Last night was by far the most upsetting though. I have been working at a night club for the past few months as my second job but its currently my only job. I have busted my ass for them, I have been passionate about their goals, and put my all into trying to make that place a success. Mainly because the manager is the best manager I have ever had. He is a truly great person, I love his family, and he has allowed me to put my passion and enthusiasm into the place. Now its a different story though. The owners, who have never sat down with me and had a conversation, and look at me like Im intruding whenever I walk into a room, have made my manager fully define my role. Since the beginning, I have been the go to girl for everything. I have been Johnny's right hand man. Need the liquor room inventoried and bottles brought to all the bars in the place; No problem. Need the female bathrooms cleaned cause someone puked everywhere; no problem. Need a lead security, vip concierge, administrative assistant, band/entertainment announcer/concierge, bar manager, cashier, or a combination of all; no problem. I have covered them all without complaint and have actually enjoyed it all. Last night however, I get told I am "just security" and that is what the owners want. I get told that maybe in the future I will be able to move up into these other positions that I have been doing but as of now...UGH!!! I couldnt fight the tears last night and I feel just completely defeated. Yes, I am great at security but I am not "just" security and when the owners asked me last week if that was my main title, I knew it was going down hill. It doesnt matter what Johnny has to say or what I have done or anything for that matter. I am "just" security. 

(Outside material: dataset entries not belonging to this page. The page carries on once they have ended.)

ML estimates for real and hypothetical materials (not simulated directly)

ML-r2SCAN with spin–orbit coupling run on C6H14In3N2O6 (P21212, orthorhombic) finished: r2SCAN gap with the coupling = 3.49 eV
ML-r2SCAN with spin–orbit coupling run on K4PtS (P4/mmm, tetragonal) finished: r2SCAN gap with the coupling = 1.26 eV
ML-r2SCAN with spin–orbit coupling run on KScAs2O7 (P-1, triclinic) finished: r2SCAN gap with the coupling = 4.62 eV
ML-r2SCAN with spin–orbit coupling run on HoGaO3 (I4/mcm, tetragonal) (remark: 4f levels left out) finished: r2SCAN gap with the coupling = 4.16 eV
ML-r2SCAN with spin–orbit coupling run on LiSnCoH6 (F-43m, cubic) finished: r2SCAN gap with the coupling = 0.86 eV
ML-r2SCAN with spin–orbit coupling run on C12H8SrI2N2 (C2/c, monoclinic) finished: r2SCAN gap with the coupling = 2.32 eV
ML-r2SCAN with spin–orbit coupling run on Sr8Bi5Br (I-4, tetragonal) finished: r2SCAN gap with the coupling = 0.51 eV
ML-r2SCAN with spin–orbit coupling run on Na6ZrP2O10 (Cmme, orthorhombic) finished: r2SCAN gap with the coupling = 4.61 eV
ML-r2SCAN with spin–orbit coupling run on Cs12Zn5GeSe12 (P1, triclinic) finished: r2SCAN gap with the coupling = 2.36 eV
ML-r2SCAN with spin–orbit coupling run on In4H4Ag2O4Se (P21/c, monoclinic) finished: r2SCAN gap with the coupling = 0.73 eV
ML-r2SCAN with spin–orbit coupling run on Ag2Mg3F8 (C2/m) finished: r2SCAN gap with the coupling = 2.77 eV
ML-r2SCAN with spin–orbit coupling run on Ba3ScP3 (C2/c, monoclinic) finished: r2SCAN gap with the coupling = 1.43 eV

I hate being "just" anything. I am so much more. I have so much more to offer. 
I wish more than anything I had enough money to open my own club and prove them all wrong.

Actually, I wish more than anything that I could be "just" something, be happy an content with that, and be able to smooth my enthusiasm down so that my heart doesnt get broken every time I set my mind to something. 
Will I ever find my place in this world? Will I ever be needed? 
The only person in this world that needs my is my daughter and in a few years that wont even be so. 
I literally have no friends that need me anymore (I worked my ass off to much and lost my social life), I have no family that needs me, I have no job or career that truly needs me, I have no love that needs me (they all left, ran, or just turned their backs on me), I have nothing and no one and am starting to lose the one thing that has always kept me going. Hope.